False information can lead to actual harmful consequences, so news, social media, and government organizations have adopted new strategies for dealing with the phenomenon, including putting greater emphasis on fact-checking and flagging misleading posts in order to provide the important context audiences need.

But with the flood of misinformation, how can one focus their efforts on areas where it is likely to do the most public harm? Research from Binghamton University’s School of Management (SOM) proposes a machine learning framework with expanded use of blockchain technology to combat this phenomenon.

Thi Tran who led the research explains the thought behind it: “We’re most likely to care about fake news if it causes harm that impacts readers or audiences. If people perceive there’s no harm, they’re more likely to share the misinformation… If we have a systematic way of identifying where misinformation will do the most harm, that will help us know where to focus on mitigation.”

According to Techxplore, Tran’s research proposed machine learning systems that will help determine how much harm content will cause to its audience and focus on the worst offenders.

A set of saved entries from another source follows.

Pt5Sc in P-62m, hexagonal was studied in r2SCAN, where its g(E_F) equals 0.89 per eV per atom.
Ca4PBr5 in C2/m was studied in r²SCAN+rVV10 shifted to the HSE06 gap, where its refractive index in the long-wavelength limit equals 1.96, its high-frequency dielectric constant ε_∞ equals 3.86, its index of refraction n for 589 nm light equals 2.05, its optical birefringence (λ → ∞) equals 0.032, its double refraction for 589 nm light equals 0.055 and its Abbe value equals 13.
Within r2SCAN, Cd3NpO6 in R-3 is found to have a formation energy from the elements of -2.0 eV/atom.
Gd2O5Si in C2/c, monoclinic was studied in r2SCAN, where its hole mass 2° off the c-axis equals 1.7 mₑ and its b-axis hole effective mass equals 20 mₑ.
Within r²SCAN+rVV10, Bi5La3Ti in P6_3/mcm, hexagonal is found to have an occupied Bi 6s band center relative to the Fermi level of -10.89 eV, a per-atom electron population of the occupied Bi(6p) states of 3.5 and an occupied Bi 6p band center relative to the Fermi level of -2.47 eV.
Within r2SCAN, Cs2F12ScZn3 in R-3m, rhombohedral is found to have a bare conduction-electron plasma energy E_p of 1.35 eV, a minimum unscreened plasma energy over polarizations of 0.09 eV, a lowest-energy plasmon of 1.22 eV, a spectral width of the transmission window above the plasmon of 6.85 eV, an α_s (opaque sample) of 86 % and a light transmittance τ_v of a 10 nm layer of 95 %.
Within r2SCAN, K2O5Ti2 in C2/m, monoclinic is found to have an average Bader charge of K of 0.86 e, an average Bader charge of Ti of 2.24 e and an average Bader charge of O of -1.24 e.
Within r2SCAN, PdRhSnZr in F-43m, cubic is found to have a Rh–Sn nearest-neighbor distance of 2.83 Å, a Zr–Pd nearest-neighbor distance of 2.83 Å and a Zr–Rh nearest-neighbor distance of 2.83 Å.
C6H18CaN2O7 in C2/c was studied in r²SCAN+rVV10, where its V/N equals 8 Å^3/atom. Experiment gives C6H18CaN2O7 (C2/c) a volume of 8.73 Å³/atom (213 K, diffraction).
La3HfSb5 in P63/mcm was studied in r²SCAN+rVV10, where its reflectance at 450 nm equals 49 %, its reflectance at 550 nm equals 49 %, its reflectance at 633 nm equals 50 % and its reflectance at 650 nm equals 49 %.
AgRhZn2 in P4/mmm, tetragonal was studied in r2SCAN, where its average interband dielectric loss factor ε″ over the 800–2500 nm band equals 15.
Pu2BrF4 in R-3m was studied in r²SCAN+U, where its g(E_F) equals 1.04 per eV per atom.
Within r2SCAN, ScNbRh2Bi2 in Pmn21 is found to have a Pugh's ratio B/G of 2.44, a longitudinal sound velocity of 4.47 km/s, a S-wave velocity V_S of 2.30 km/s, an average sound velocity of 2.58 km/s, a θ_Debye of 277 K and a κ_L,min of 0.66 W/(m·K).
Within r2SCAN, MgRh4Sc in F-43m, cubic is found to have a perceptual lightness L* of 87, an a* of -1, a colour coordinate b* of 4 and a CIELAB chroma C* of 4.
InMg4Sr5 in P4/mmm, tetragonal was studied in r2SCAN, where its absorption cross section per unit volume of a small sphere in water from 400 to 700 nm equals 34 μm²/μm³ and its absorption cross section per unit volume of a small sphere in water from 700 to 1350 nm equals 9.1 μm²/μm³.
Within r²SCAN+rVV10, C18H26N4O10S2 in P-1 is found to have a V_zz at the S nucleus of 4.30 ×10²¹ V/m², an EFG asymmetry (S) of 0.18, a magnitude of e²qQ/h at the S site of 7.21 MHz and a frequency of the uppermost S NQR line of 3.63 MHz.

Crystal  Space group  Case  Theory  Remark  Result
rhombohedral ordered Cd$_{0.5}$Zn$_{0.5}$Te  R3m, #160  under biaxial strain of +1% in the (0001) plane  PET-OMat-S (machine-learned potential)  -  lowest optical phonon frequency at Γ (imaginary shown as negative) 32.65 cm^-1
MnTiO3  R3c  at 4 GPa  r²SCAN  -  volumetric change -2.119 %
trigonal TiSiO$_{4}$  P$\bar{3}$m1, #164  -  GGA-PBEsol  -  electron effective mass m* 1.22 m₀
monoclinic Na$_{2}$MnFeF$_{6}$  C2/m, #12  -  r²SCAN  not the ground state  largest single-site spin moment (m$_{max}$) 4.272 μB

Calculated properties

Sr6AsN in C2/m, -3% [100] uniaxial strain | LDA (remark: without LO-TO splitting) | highest zone-center phonon frequency 335 cm-1
RbSnH in Ama2, same cell size and shape as KSnH | HSE06 (remark: without LO-TO splitting) | highest zone-center phonon frequency 1589 cm-1
TaPd in P4/nmm, +0.8% [100] uniaxial strain | EAM (force field) (remark: without LO-TO splitting) | highest zone-center phonon frequency 162 cm-1
Mg3Pt3Ge in R-3m | HSE06 (remark: without LO-TO splitting) | highest zone-center phonon frequency 349 cm-1
GaAlB2N4 in Amm2 | optB86b-vdW (remark: without LO-TO splitting) | highest zone-center phonon frequency 931 cm-1
Pd8Te in I4/mmm, ε = +2% along [001], all other strain components zero | r2SCAN (remark: without LO-TO splitting) | highest zone-center phonon frequency 177 cm-1
Hf2Cr3Mn in R-3m | HISS (remark: without LO-TO splitting) | highest zone-center phonon frequency 352 cm-1
V2MoRu in P4/mmm | LDA (remark: without LO-TO splitting) | highest zone-center phonon frequency 305 cm-1
open-framework silicon (Si24), +1.6% [010] uniaxial strain | r2SCAN (remark: without LO-TO splitting) | highest zone-center phonon frequency 524 cm-1; vs lab value: unstrained Si (diamond, Fd-3m): highest zone-centre phonon = 15.56 THz (Raman spectroscopy)
layered hexagonal MgMoN2, -1% [0001] uniaxial strain | r2SCAN (remark: without LO-TO splitting) | highest zone-center phonon frequency 803 cm-1
Cd2GeSiAs4 in I-4, external pressure of 6 GPa | PET-OMAD-S (machine-learned potential) (remark: without LO-TO splitting) | highest zone-center phonon frequency 413 cm-1
GeSiC in Imm2, +3% [100] uniaxial strain | PET-OMAD-S (machine-learned potential) (remark: without LO-TO splitting) | highest zone-center phonon frequency 650 cm-1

vacancy-compensated Ca-doped Pca2₁ HfO2, Ca on 3.12% of cation sites and vacancies on 1.56% of O sites, (111) film, +1% biaxial strain, one Hf31CaO63 SQS by r²SCAN+rVV10 -> Q_Bader(Ca), mean 1.58 e, Q_Bader(Hf), mean 2.73 e, Q_Bader(O), mean -1.37 e
antipolar orthorhombic (Pbca) Hf0.5Zr0.5O2 with Ca on 3.12% of the cation sites and compensating vacancies on 1.56% of the O sites, clamped to the polar phase's (111) plane at 0% biaxial strain, in its own lowest orientation, one quasi-random Zr16Hf15CaO63 cell by r²SCAN+rVV10 -> Q_Bader(Ca), mean 1.58 e, Q_Bader(Hf), mean 2.73 e, Q_Bader(Zr), mean 2.69 e, Q_Bader(O), mean -1.36 e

{"compound": "titanium molybdenum nitride (TiMoN)", "space_group": "P4/nmm", "method": "rVV10", "cell volume per atom [Å^3/atom]": 12.2}
{"compound": "NbCu2 intermetallic", "space_group": "P6/mmm", "method": "r²SCAN", "cell volume per atom [Å^3/atom]": 13.5}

Computed values

We ran PET-OMAD-S (machine-learned potential) on tetragonal KHF2 and found that its volume is 13.4 Å³/atom. Experiment gives it a volume of 13.68 Å³/atom (diffraction).
We ran DFT-PBEsol on rhombohedral perovskite KNbO3 (-1.5% biaxial strain in the (0001) plane) and found that its volume is 12.6 Å³/atom. When unstrained KNbO3 (P4mm) is measured, the volume is 12.98 Å³/atom (diffraction).
When SnHgS2 (P-4m2) is calculated with DFT-PBEsol, the volume is 29.1 Å³/atom.
We ran PET-MAD-S 1.6 (machine-learned potential) on trigonal B3AlN4 (P3m1) and found that its volume is 7.0 Å³/atom.
When tetragonal LaC2 (I4/mmm) (at 4 GPa) is calculated with DFT-PBE, the volume is 16.4 Å³/atom. When LaC2 (I4/mmm) at ambient pressure is measured, the volume is 16.95 Å³/atom (diffraction).
We ran DFT (LDA) on hcp Re and found that its volume is 14.3 Å³/atom. As measured, it has a volume of 14.71 Å³/atom (diffraction).
We ran PET-MAD-S 1.6 (machine-learned potential) on tetragonal ordered W0.875Mo0.125 (P-4m2) and found that its volume is 16.1 Å³/atom.
We ran DFT-PBEsol on rhombohedral ordered Ga0.5Al0.5As (R-3m) and found that its volume is 18.5 Å³/atom.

Simulation summary

Crystal	Space group	System	Theory	Computed direct band gap [eV]	observed
RbHgNO3Cl2	P63/mmc	on the lattice of CsHgNO3Cl2	CAM-B3LYP	8.239	-
YTiNO2	I212121, orthorhombic	-	DSH	3.208	-
BaMg2Si2O7	C2/c	+4.5% biaxial strain in the (001) plane	DSH	8.471	-
RbCl	Fm-3m	on the lattice of KCl	GW (G0W0 from PBE)	8.227	unstrained RbCl (rocksalt, Fm-3m): band gap = 8.2 eV (80 K, direct, Γ15(3/2)-Γ1 interband threshold, optical absorption)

The framework would use data and algorithms to spot indicators of misinformation and use those examples to inform and improve the detection process.

The system would also consider user characteristics of people with prior experience or knowledge about fake news to help build a “harm index”, which would reflect the severity of possible harm to a person in certain contexts if they were exposed and victimized by the fake news.

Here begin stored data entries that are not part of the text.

crystal  space group  functional  zz component of the Mg electric-field-gradient tensor in its principal axis system [×10²¹ V/m²]  asymmetry parameter η of the Mg EFG tensor  absolute value of eQV_zz/h at the magnesium nucleus [MHz]  highest Mg NQR frequency [MHz]
Ag5Au5Mg  P-1  DFT (r2SCAN)  0.82  0.74  3.93  1.08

Simulation summary

According to r2SCAN+rVV10, tetragonal Mn4Sr2SbP3 in P4mm, No. 99 has a mean atomic volume of 20.9 A^3/atom.

At the DFT (r2SCAN) level, rhombohedral Co8Nb3Hf in R3m, No. 160 shows a mean atomic volume of 13.1 A^3/atom.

{"compound": "gallium nitride GaN", "system": "pair made of a Mg substitutional on Ga and a N-site vacancy, charge +1, spin 1/2, about Cs symmetry, nucleus: Ga with 3 N at 1.89 Å, 3.55 Å from the atom with the most spin", "method": "HSE06", "remark": "this charge is never the stable one; the isotropic part lacks core polarization", "⁶⁹Ga A-tensor eigenvalue of least magnitude [MHz]": -28.6, "middle principal value of A(⁶⁹Ga) by magnitude [MHz]": -28.7, "⁶⁹Ga principal hyperfine coupling constant (largest in magnitude) [MHz]": 39.8}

DFT results

Within DFT (r2SCAN), Ho3CoO6 [Cmc2_1, no. 36] (remark: 4f moments left out; the magnetic order is undecided) is found to have a maximum local magnetic moment of 2.72 μB, a magnetization of 0.36 T and a FM stabilisation energy against the most favourable competing order of 2 meV per magnetic atom. CrGeS3 [R-3, no. 148] was studied in r2SCAN+rVV10, where its maximum local magnetic moment equals 2.74 μB, its magnetization equals 0.00 T and its FM stabilisation energy against the most favourable competing order equals -4 meV per magnetic atom. NbFe3Ni12 [P4/mmm, no. 123] was studied in DFT (r2SCAN) (remark: the magnetic order is undecided), where its maximum local magnetic moment equals 3.26 μB, its magnetization equals 0.00 T, its unsigned degree of spin polarisation at EF equals 0.00 % and its FM stabilisation energy against the most favourable competing order equals -1 meV per magnetic atom. Within r2SCAN+U, Cs3Mn3V4O16 [P-1, no. 2] (remark: the magnetic order is undecided) is found to have a maximum local magnetic moment of 3.36 μB, a magnetization of 0.32 T and a FM stabilisation energy against the most favourable competing order of 0.0 meV per magnetic atom. Within DFT (r2SCAN), Y4CoGe8 [Cm, no. 8] is found to have a maximum local magnetic moment of 0.71 μB, a magnetization of 0.00 T, an unsigned degree of spin polarisation at EF of 0.00 % and a FM stabilisation energy against the most favourable competing order of -7 meV per magnetic atom. Sc3Ti2Si3 [P6_3/mcm, no. 193] was studied in DFT (r2SCAN) (remark: the magnetic order is undecided), where its maximum local magnetic moment equals 0.68 μB, its magnetization equals 0.17 T, its unsigned degree of spin polarisation at EF equals 13 % and its FM stabilisation energy against the most favourable competing order equals 0.0 meV per magnetic atom. Within DFT (r2SCAN), Fe3Ni12Rh [P4/mmm, no. 123] is found to have a maximum local magnetic moment of 3.19 μB, a magnetization of 1.28 T, an unsigned degree of spin polarisation at EF of 63 % and a FM stabilisation energy against the most favourable competing order of 19 meV per magnetic atom. Within DFT (r2SCAN), Sm2MnRhO6 [P-1, no. 2] (remark: 4f moments left out) is found to have a maximum local magnetic moment of 3.18 μB, a magnetization of 0.00 T and a FM stabilisation energy against the most favourable competing order of -11 meV per magnetic atom.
Computed values

Crystal & Symmetry & System & Functional & Remark & Result \\
\hline
BaNi3 & R-3m & +1.5% biaxial strain in the (0001) plane & r²SCAN & - & volume per atom 19.7 A^3/atom \\
Ba₂CdF₆ & No. 139 & - & vdW-DF2 & - & volume per atom 17.4 A^3/atom \\
Cu₂Pd₂Sn & No. 12 & (001) in-plane biaxial strain of +1% & rev-vdW-DF2 & - & average DOS within approximately ±0.2 eV of the Fermi level 0.395 states/eV per atom \\
Br₂Cd & - & sheet & DFT-LDA & - & ΔE_f -1.14 eV/atom \\
MgCrIn4Se8 & R3m & - & PET-OMat-S (machine-learned potential) & - & G_VRH 16.73 GPa; Hill-averaged Young's modulus 45.07 GPa; elastic stiffness constant C11 77.07 GPa; elastic stiffness constant C12 36.82 GPa; elastic stiffness constant C13 33.04 GPa; elastic stiffness constant C33 82.36 GPa \\
Ca₈Pt & No. 225 & - & PET-OMat-S (machine-learned potential) & - & compression modulus 19 GPa \\
As₂C₂F₁₂N₂Te₄ & No. 14 & - & r²SCAN+rVV10 & doubtful & CBM effective mass 2.70 m0 \\
ordered SnSe₀.₅Te₀.₅ & No. 31 & uniaxial [100] strain of +0.8% & r²SCAN & - & CBM effective mass 0.22 m0 \\
CoFe₂Ni₂Pt & No. 99 & - & HSE & doubtful: it includes the strain energy of another functional's geometry & ΔE_f -0.17 eV/atom \\
Pt2Te & P63/mmc & - & HSE & - & calculated band gap E_g 0.00 eV \\
FeSc₄ & No. 87 & uniaxial [001] strain of -1.5% & r²SCAN & - & a-axis lattice constant 8.148 Å; lattice parameter c 3.146 Å; D_calc 3.748 g/cm3; average nearest-neighbor distance 2.672 Å; minimum distance from Fe to its nearest neighbors 2.672 Å; maximum distance from Fe to its first-shell neighbors 2.672 Å \\
Ca₄Se₃ & No. 166 & - & GGA-PBEsol & - & ΔE_f -1.72 eV/atom \\
Ag₃Ga₂LaO₆ & No. 12 & +2% [100] uniaxial strain, lateral dimensions fixed & LAK & - & calculated band gap E_g 1.57 eV \\
Ge₄Ir₂NiPt & No. 6 & - & SOGGA11 & - & ΔE_f -0.49 eV/atom \\
N₂Sc₃Sn₂Ti & No. 156 & (0001) in-plane biaxial strain of +1.6% & mBEEF & - & calculated band gap E_g 0.00 eV \\
Al₅MgSc₄ & No. 123 & (001) in-plane biaxial strain of -1.5% & HSE & - & calculated band gap E_g 0.00 eV \\
Cu2MgSnS3Se & Cc & - & GGA-PBEsol & - & ΔE_f -0.53 eV/atom \\
U2Fe3Al & P63/mmc & - & GGA-PBEsol & doubtful & elastic stiffness constant C13 109.9 GPa; elastic stiffness constant C33 263.8 GPa; elastic stiffness constant C44 13.30 GPa; maximum spin magnetic moment on a single atom 0.960 Bohr magnetons; ν_H 0.440; polycrystalline longitudinal elastic wave velocity v_l 3.865 km/s \\
rhombohedral Lu₆MoO₁₂ & - & uniaxial [0001] strain of -1% & GGA-PBEsol & - & total energy per atom referenced to zero strain 1.031 meV atom⁻¹; uniaxial stress (tension positive) -2.379 GPa \\
Li₄O₅U & No. 87 & (001) in-plane biaxial strain of +2.25%, no out-of-plane cell relaxation & N12 & - & total energy per atom referenced to zero strain 4.083 meV atom⁻¹; average in-plane stress (tensile positive) 3.404 GPa \\
Au₄Cu₃In & No. 139 & - & PET-OMAD-S (machine-learned potential) & - & G_VRH 21.71 GPa; Hill-averaged Young's modulus 61.91 GPa; elastic stiffness constant C11 174.4 GPa; elastic stiffness constant C12 108.4 GPa; elastic stiffness constant C13 134.6 GPa; elastic stiffness constant C33 149.8 GPa \\
CuO₈V₃ & No. 12 & (010) in-plane biaxial strain of +0.5% & GGA-PBEsol & - & average DOS within approximately ±0.4 eV of the Fermi level 0.355 states/eV per atom; maximum spin magnetic moment on a single atom 0.166 Bohr magnetons; average in-plane stress (tensile positive) 0.377 GPa \\
Mg2Cu3Si-type Co₃GeMn₂ & - & (11-20) in-plane biaxial strain of -1.5% & GGA-PBEsol & - & volume per atom 11.7 A^3/atom \\
Cd8Ge & I4/mmm & - & HSE & - & ΔE_f 0.06 eV/atom \\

| Formula | Symmetry | Method | Energy of mixing from InAl5Sb6 and InAl5As6 in the Pm structure [meV/atom] |
|---|---|---|---|
| InAl5SbAs5 | Pm | r2SCAN | 23.34 |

First-principles data

BaIr₂ (P4₃32, no. 212); PBEsol; DOS within ~0.4 eV of EF: 0.608 states/eV per atom
Pd₆Ag₂Cu₃ (R3̄m, no. 166); PBEsol; DOS within ~0.4 eV of EF: 0.769 states/eV per atom
Ba₄IrCuZn₂ (P6̄m2, no. 187), neutral Cu vacancy (V_Cu), 32-atom cell; HSE06; DOS within ~0.4 eV of EF: 0.650 states/eV per atom
Ag₆InSn (P6̄m2, no. 187), Ga atom occupying a Sn lattice site (Ga_Sn), 1 in 6; r2SCAN; DOS within ~0.4 eV of EF: 0.278 states/eV per atom
La₄Ge₃ (I4̄3d, no. 220); HSE06 (remark: doubtful); DOS within ~0.4 eV of EF: 0.306 states/eV per atom
LaAu₂Ge₂ (I4/mmm, no. 139), Zn atom occupying an Au lattice site (Zn_Au), 1 in 10; vdW-DF2; DOS within ~0.4 eV of EF: 0.309 states/eV per atom
Ti₃FeAl₃Si₂ (P6̄2m, no. 189), vanadium atom occupying a Ti lattice site, 11.1% V; LDA; DOS within ~0.4 eV of EF: 0.780 states/eV per atom
Ta3ZnC2 (P63/mmc), Zr substituting for Ta (6-fold site), 1 in 24; LDA (VWN); DOS within ~0.4 eV of EF: 0.395 states/eV per atom
TaIrCoAl (P4mm, no. 99), neutral antisite Co on the Ta sublattice (Co_Ta), 32-atom cell; r2SCAN+rVV10; DOS within ~0.4 eV of EF: 0.566 states/eV per atom
alpha′-Ag3In (Pm-3m), Bi substituting for Ag, 1 in 24; HSE06 (remark: doubtful); DOS within ~0.4 eV of EF: 0.262 states/eV per atom
Rb₂Sc₂Bi₂Se (I4/mmm, no. 139), neutral O interstitial (Oᵢ), 35-atom cell; r2SCAN+rVV10; DOS within ~0.4 eV of EF: 0.181 states/eV per atom
La₂BiTe (R3̄m, no. 166), Se atom occupying a Te lattice site (Se_Te), 1 in 7; r2SCAN+SOC; DOS within ~0.4 eV of EF: 0.474 states/eV per atom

Tran further explains that based on the information gathered, the machine learning system could help fake news mitigators differentiate which messages are likely to be most damaging if allowed to spread unchallenged.

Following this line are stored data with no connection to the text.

DFT results

Compound	System	Functional	Remark	Common logarithm of k$_{des}$ in s⁻¹ for the molecularly adsorbed species leaving intact at 350 °C	Common logarithm of k$_{des}$ in s⁻¹ for the molecularly adsorbed species leaving intact at 450 °C
methylated amorphous SiO2 (a model of SiOCH), with 2.8 Si-CH3 and 1.4 OH per nm², carrying the product of O-H* + Mo(NtBu)2(NMe2)2 → O-Mo(NtBu)2(NMe2)* + HNMe2	H2 adsorbed, simulation cell cross-section 1.45 nm²	transition-state theory on optB88-vdW//r2SCAN+rVV10	not checked against measurements; one patch of a glass that a learned potential made; the reference surface relaxed to a lower form; the slab may have a lower form	13.1	13.0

DFT results

| Compound | Case | Functional | Remark | Principal ²⁹Si hyperfine value (smallest in size) [MHz] | Principal ²⁹Si hyperfine value (middle in size) [MHz] | Principal ²⁹Si hyperfine value (largest in size) [MHz] |
|---|---|---|---|---|---|---|
| Si | substitutional Sc dopant (Sc_{Si}), charge 0, spin 1/2, about Cs symmetry, nucleus: Si with 4 Si at 2.35 to 2.36 Å, 5.56 Å from the atom with the most spin, mean of 3 alike | hybrid DFT (HSE06) | sensitive to the k-mesh; the isotropic part lacks core polarization | -12.1 | -12.7 | -21.6 |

First-principles data

compound & symmetry & system & method & remark & formation energy per atom [eV atom⁻¹] & experiment \\
\hline
BaAgCuSe2 & Cmme & - & BEEF-vdW & - & -0.89 & - \\
Co₂WVGe₂ & Pmn2₁ & - & r2SCAN meta-GGA & - & -0.09 & - \\
Rh₂LaSbAs & P4/nmm & - & PET-OMat-S (machine-learned potential) & - & -0.93 & - \\
Ni₂MoSi₃ & Pmc2₁ & - & r2SCAN meta-GGA & - & -0.45 & - \\
Sn₂PbSrO₆ & I4̄2m & - & HSE06 hybrid DFT & - & -1.86 & - \\
SnCu₂Cl₆ & R3 & 2D form, 1 layer thick & SevenNet-l3i5+D3(BJ) (machine-learned potential) & - & -0.74 & - \\
Rh₃PdCa₂Ge₂P₂ & C2 & - & BEEF-vdW & - & -0.81 & - \\
MoZrGe & Pnma & - & r2SCAN meta-GGA & - & -0.65 & - \\
AlInS₃ & C2/m & - & rVV10 & - & -0.87 & - \\
Bi₂BaO₄ & R3̄m & 2D form, 1 layer thick & rVV10 & - & -1.75 & - \\
In3Al2NP4 & Cm & - & r2SCAN+rVV10 & - & -0.46 & - \\
Gd2Pd6In & P-3m1 & - & r2SCAN meta-GGA & - & -0.74 & - \\
CuAl2Se3I & Cm & - & r2SCAN+D3(BJ)-ATM & - & -0.84 & - \\
ordered TlO₃Br₀.₅Cl₀.₅ & R3m & - & MACE-MPA-0 (machine-learned potential) & doubtful: it relaxed to a cell whose proportions differ from the given one's by over 8% & -0.46 & - \\
ordered TiPtS₁.₅Se₂.₅ & Pm & - & optB86b-vdW & doubtful: it includes the strain energy of another functional's geometry & -0.82 & - \\
CaCO₃ & P1̄ & - & HSE06 hybrid DFT & - & -2.35 & CaCO3 (R-3c): formation enthalpy -1207.6 kJ/mol (298 K) \\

Calculated properties

Mg4MnRu3Al4 [Immm] by MACE-MPA-0 (machine-learned potential) → volume per atom 18.7 A^3/atom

“The research model I’ve built out allows us to test different theories and then prove which is the best way for us to convince people to use something from blockchain to combat misinformation,” Tran said. He also brought up a suggestion to survey 1,000 people, both fake news mitigators and content consumers, lay out three existing blockchain systems and see the participants’ willingness to use those systems in different scenarios.

“I hope this research helps us educate more people about being aware of the patterns, so they know when to verify something before sharing it and are more alert to mismatches between the headline and the content itself, which would keep the misinformation from spreading unintentionally,” Tran concluded.